**ASSIGNMENT:**
Using the text below on translations of Three Kingdoms, answer these questions.
1. Who edited the newest 3 volume translation by Yu Sumei?
2. In what format can the illustrated and annotated version be downloaded?
3. Which chapters of an English translation does the Chinese Text Project have alongside the Chinese original?

**TEXT FOR ANALYSIS:**
---------------

He tried to read it and found it dry and boring, unlike how he remembered reading it in Chinese

 

I too find Moss Roberts version hard to read. The Chinese is not just more entertaining but also quite beautiful, no translation can do it justice - I've only read parts of it in sites that have both the English and Chinese versions.

 

I've read sample pages from the newest 3 volume translation by Yu Sumei, edited by Ronald Iverson. It's a much easier read than Moss Roberts' translation, much less stifled and wordy, without being too dumbed down.
https://www.amazon.co.uk/Three-Kingdoms-Translation-Celebrated-Classic/dp/0804843937/ref=asap_bc?ie=UTF8

 

I was weaned on online versions of Brewitt-Taylor's translation, which included corrections to the original, explanatory notes and comments. There's an abridged version (400+ pages, and a full one 1490pp.)  It was very popular among  gamers. I found these sources:

 

University of Adelaide
https://ebooks.adelaide.edu.au/l/literature/chinese/romance-of-the-three-kingdoms/index.html
(I can't see any notes)

 

Guttenberg self-publishing press / Worldlibrary (Downloadable as pdf, illustrated and annotated. Format not very good for the Kindle)
http://self.gutenberg.org/wplbn0002827913-romance_of_the_three_kingdoms-by_guanzhong__luo.aspx


http://www.eze33.com/war/sanguo/sanguo.htm

 

There are many versions of the Chinese original online. I haven't explored them, but like the one in the Chinese Text Project, which also has the first 52 chapters of an English translation alongside:
https://ctext.org/sanguo-yanyi

 

For lists of characters (good also for getting the names in Chinese)

---------------

**INPUT DATA:**
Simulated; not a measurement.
{"formula": "LiTlCuBr4", "space_group": "P-1", "property": "orbital make-up of the electronic states", "method": {"name": "r²SCAN+U+rVV10 (U = 3 eV on Cu), with Löwdin's projections of the states", "program": "our DFT code", "known_error": "In our tests on eleven compounds of Cr to Ni, VASP's U, which acts on other orbitals than our DFT code's, gave the d states 1 to 9 points more of the valence edge, in one made the lowest empty state another band's, and moved the d states' centre up by up to 0.4 eV and the anion's p down by up to 0.6 in the five where those were compared, while another choice of orbitals often changes a share by 10 to 60% of itself."}, "notes": ["Our DFT code projects the states on free atoms' orbitals, made orthogonal by Löwdin's method, and our own script averages over energy, so counts and shares are approximate.", "A shell's centre is the mean energy of the middle 80% of its filled states, over all its element's atoms, and its marks are the means around their 10% and 90% points. Its count includes its share of the bonds, so a formally empty shell has one too.", "Energies are from the valence-band top, and states are counted down to −12 eV, or −17 for Tl 6s, Tl 6p and Br 4p. A shell may have gaps between its marks, so its centre is a mean and needn't be a level. Weight in a distant band can pull a mark far out, and the centre too.", "The U lowers the filled states of the shell that it acts on and raises the empty ones, so these figures depend on its size.", "The shares of the highest filled and the lowest empty state are means over any states that are degenerate with them. Those within 0.3 eV can differ, since a flatter band nearby can outweigh that state.", "The rest of the states lies in shells that aren't named, such as most elements' outer s, or in no orbital, as between the atoms. Most metals' empty p shells aren't projected on, so their neighbours' counts and shares take in part of that weight.", "These states are calculated without spin–orbit coupling, which would split Br 4p and Tl 6p.", "The remaining notes are on the crystal's structure and ground state.", "In our tests on five chlorides and bromides, the gap in r²SCAN with a U was up to 1.5 eV too narrow.", "r²SCAN+U+rVV10 can choose the wrong magnetic order, or give one to a crystal that really has none.", "Where Cu is beyond divalent, the gap and the moments can be false: r²SCAN with a U gave both to LaCuO₃, whose films are paramagnetic metals (Wang et al., arXiv:2504.07369, 2025).", "With a U, an order of the d orbitals can distort a crystal far more than it really does."], "caution": "The crystal's structure or ground state is in some doubt; see the notes after the results.", "structure": {"cell": {"a": 6.667, "b": 7.983, "c": 8.354, "alpha": 111.13, "beta": 105.3, "gamma": 90.94}, "sites": [["Li", "2i", 0.2259, 0.3514, 0.3671], ["Tl", "2i", 0.2216, 0.2155, 0.8504], ["Cu", "2i", 0.325, 0.7129, 0.7515], ["Br", "2i", 0.0584, 0.7922, 0.5457], ["Br", "2i", 0.0954, 0.6326, 0.8934], ["Br", "2i", 0.3947, 0.0749, 0.2099], ["Br", "2i", 0.4892, 0.5496, 0.2918]], "relaxed_in": "r²SCAN+U+rVV10 (U = 3 eV on Cu)", "starting_structure": "a calculated one from the Alexandria database"}, "values": {"filled_shells": {"Tl 6s": {"electrons_per_atom": 2.0, "centre_eV": -3.39, "lower_mark_eV": -4.8, "upper_mark_eV": -0.4}, "Tl 6p": {"electrons_per_atom": 0.8, "centre_eV": null, "lower_mark_eV": null, "upper_mark_eV": -0.9}, "Cu 3d": {"electrons_per_atom": 9.5, "centre_eV": -3.35, "lower_mark_eV": -4.5, "upper_mark_eV": -1.4}, "Br 4p": {"electrons_per_atom": 5.5, "centre_eV": -1.68, "lower_mark_eV": -3.8, "upper_mark_eV": -0.4}}, "shares_within_0.3_eV_of_the_valence_band_top_percent": {"Br 4p": 80, "Tl 6s": 10, "Cu 3d": 8, "Tl 6p": 1, "the rest": 1}, "shares_within_0.3_eV_of_the_conduction_band_bottom_percent": {"Br 4p": 53, "Cu 3d": 42, "Tl 6p": 2, "Tl 6s": 1, "the rest": 3}, "shares_of_the_highest_filled_state_percent": {"Br 4p": 79, "Tl 6s": 12, "Cu 3d": 7, "Tl 6p": 1, "the rest": 1}, "shares_of_the_lowest_empty_state_percent": {"Br 4p": 50, "Cu 3d": 44, "Tl 6p": 2, "Tl 6s": 1, "the rest": 3}}, "ground_state": {"method": "r²SCAN+U+rVV10", "program": "our DFT code", "energy_above_hull_meV_per_atom": 57, "magnetic_order": "antiferromagnetic"}, "notes_on_the_results": {"notes": ["Part of Tl 6p lies far down, among the s bands, which pull its lower mark down to −14.1 eV, and can pull its centre too, which comes out at −4.24 eV, so neither is given as a value.", "The remaining notes are on the crystal's structure and ground state.", "The crystal's relaxation began in space group P2_1/m with 14 atoms in the primitive cell, and didn't keep that symmetry.", "The electrons with a U may settle in several states, and this is the lowest that a search found in this cell."]}, "run_times": {"this_property": ["Our DFT code, r²SCAN+U+rVV10 single point with density of states (28 atoms, 60 k-points, 315-point k-mesh for the density of states, spin-polarised): 2.0 min on 16 vCPUs (AMD EPYC)."]}}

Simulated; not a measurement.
{"formula": "BaLa2PdO5", "space_group": "P4/mbm", "property": "point defect", "of": {"defect": "Mg on La's site"}, "method": {"name": "HSE06 supercell at one k-point, with the atoms held where r²SCAN left them after a search in PBEsol, and corrected for its size", "program": "VASP 6.6.1, with our DFT code for the band gap and the permittivities, and pydefect 0.10.1 for the correction", "known_error": "Only two deep acceptors' levels were checked, which were 0.06 and 0.13 eV deeper than measured; it binds localised holes less deeply than our study in r²SCAN, by up to 2 eV in the widest gaps."}, "notes": ["Charges from +1 to −1 were calculated, in a supercell of 72 atoms whose images lie 11.4 Å apart. There, at one mean-value k-point, away from Γ, VASP relaxed eight defect structures with PBEsol, and then, with r²SCAN, the best at each charge that the defect held. A relaxation stops, often at its first step in the second functional, once it is predicted to gain under 4 meV more in the first or 8 meV in the second, and that gain is counted. One that runs out of steps may have up to 50 meV left. The size correction (after Kumagai and Oba) uses a static permittivity of 26 to 31 by axis.", "In such a compound of Pd, HSE06's gap may be too wide as well as too narrow, and the levels' depths err with it.", "The remaining notes are on the crystal's structure and ground state.", "In our tests on compounds of Rh, Ir, Pd, Pt or Au with oxygen or a halogen, the gap in r²SCAN was typically 30 to 50% narrower than HSE06's, which may itself be too wide."], "caution": "Some of these results are doubtful; see the notes after them.", "values": {"host_band_gap_eV": 4.27, "stable_charges": [0, -1], "further_charges_may_be_stable": true, "transition_levels": [{"charges": "0/-1", "above_valence_band_eV": 0.44, "below_conduction_band_eV": 3.83}]}, "structure": {"cell": {"a": 6.886, "c": 5.939}, "sites": [["Ba", "2a", 0, 0, 0], ["La", "4h", 0.1747, 0.6747, 0.5], ["Pd", "2d", 0, 0.5, 0], ["O", "2b", 0, 0, 0.5], ["O", "8k", 0.3581, 0.8581, 0.2448]], "relaxed_in": "r²SCAN", "starting_structure": "a calculated one from the Open Quantum Materials Database"}, "ground_state": {"method": "r²SCAN", "program": "our DFT code", "energy_above_hull_meV_per_atom": 0, "magnetic_order": "none"}, "notes_on_the_results": {"notes": ["VASP then ran HSE06 on two of the defect's structures and on the perfect cell, with the atoms held. Those are the states that were stable in r²SCAN or might become so, and the hybrid hasn't tested any other charge. The valence-band top is the perfect cell's highest level, moved by r²SCAN's step from its k-point to the true top, and the gap of 4.3 eV is HSE06's by our DFT code.", "As the Fermi level rises through the gap, the defect's charge goes from 0 to −1. (0/−1) lies 0.44 eV above the valence-band top and 3.83 eV below the conduction-band bottom. No positive state was found to be stable in the gap (but no starting structure put a second hole into the first one's distortion).", "Counting from the valence-band top, the study from r²SCAN's energies, in the same gap, has (0/−1) at 0.67 eV. That study's energy at a charge of 0 isn't plain r²SCAN's, whose self-interaction tends to spread a carrier. The trapped hole's energy is taken from its orbital, as calculated in the same structure without that carrier.", "At a charge of −1, it has 5 O at 2.03 to 2.33 Å, where La had 8 O at 2.34 to 2.67 Å (of which 3 O are now 3.17 to 3.34 Å away), and lies 0.6 Å off the site. At a charge of 0, with one unpaired electron and 90% of the atoms' spin on one Pd and two O, it has 5 O at 2.02 to 2.30 Å, where La had 8 O at 2.34 to 2.67 Å (of which 3 O are now 3.18 to 3.37 Å away), and lies 0.6 Å off the site.", "With self-interaction taken out, the study in r²SCAN traps a hole 0.67 eV from the valence-band top, at a charge of 0. Methods can differ by half an eV or more on such a carrier, even on one structure.", "Places off the site weren't searched at a charge of −1, and so small an ion may lie lower at one. Only the nearest neighbours are listed, so longer bonds may be left out."]}, "run_times": {"this_property": ["Our DFT code, r²SCAN single point (18 atoms, 36 k-points): 6 s on 4 vCPUs (AMD EPYC).", "Our DFT code, HSE06 single point with band energies (18 atoms, 36 k-points, bands at 4 k-points): 97 s on 16 vCPUs (AMD EPYC).", "Our DFT code, r²SCAN single point with band energies (18 atoms, 5×5×5 k-mesh, bands at 4 k-points): 9 s on 4 vCPUs (AMD EPYC).", "Our DFT code, r²SCAN DFPT Γ-point phonons, permittivity and Born charges with their ground state (18 atoms, 48 k-points, further k-points of its own for the field's response): 34 s on 16 vCPUs (AMD EPYC).", "pydefect, finite-size charge corrections, 17 runs: 2 to 4 s each on 4 vCPUs, summing to 50 s.", "Its runs, timed or not, include those on the perfect crystal, and the semilocal search for the defect's structures."]}}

---------------

**TASK SOLUTION:**
1. Ronald Iverson
2. pdf
3. The first 52 chapters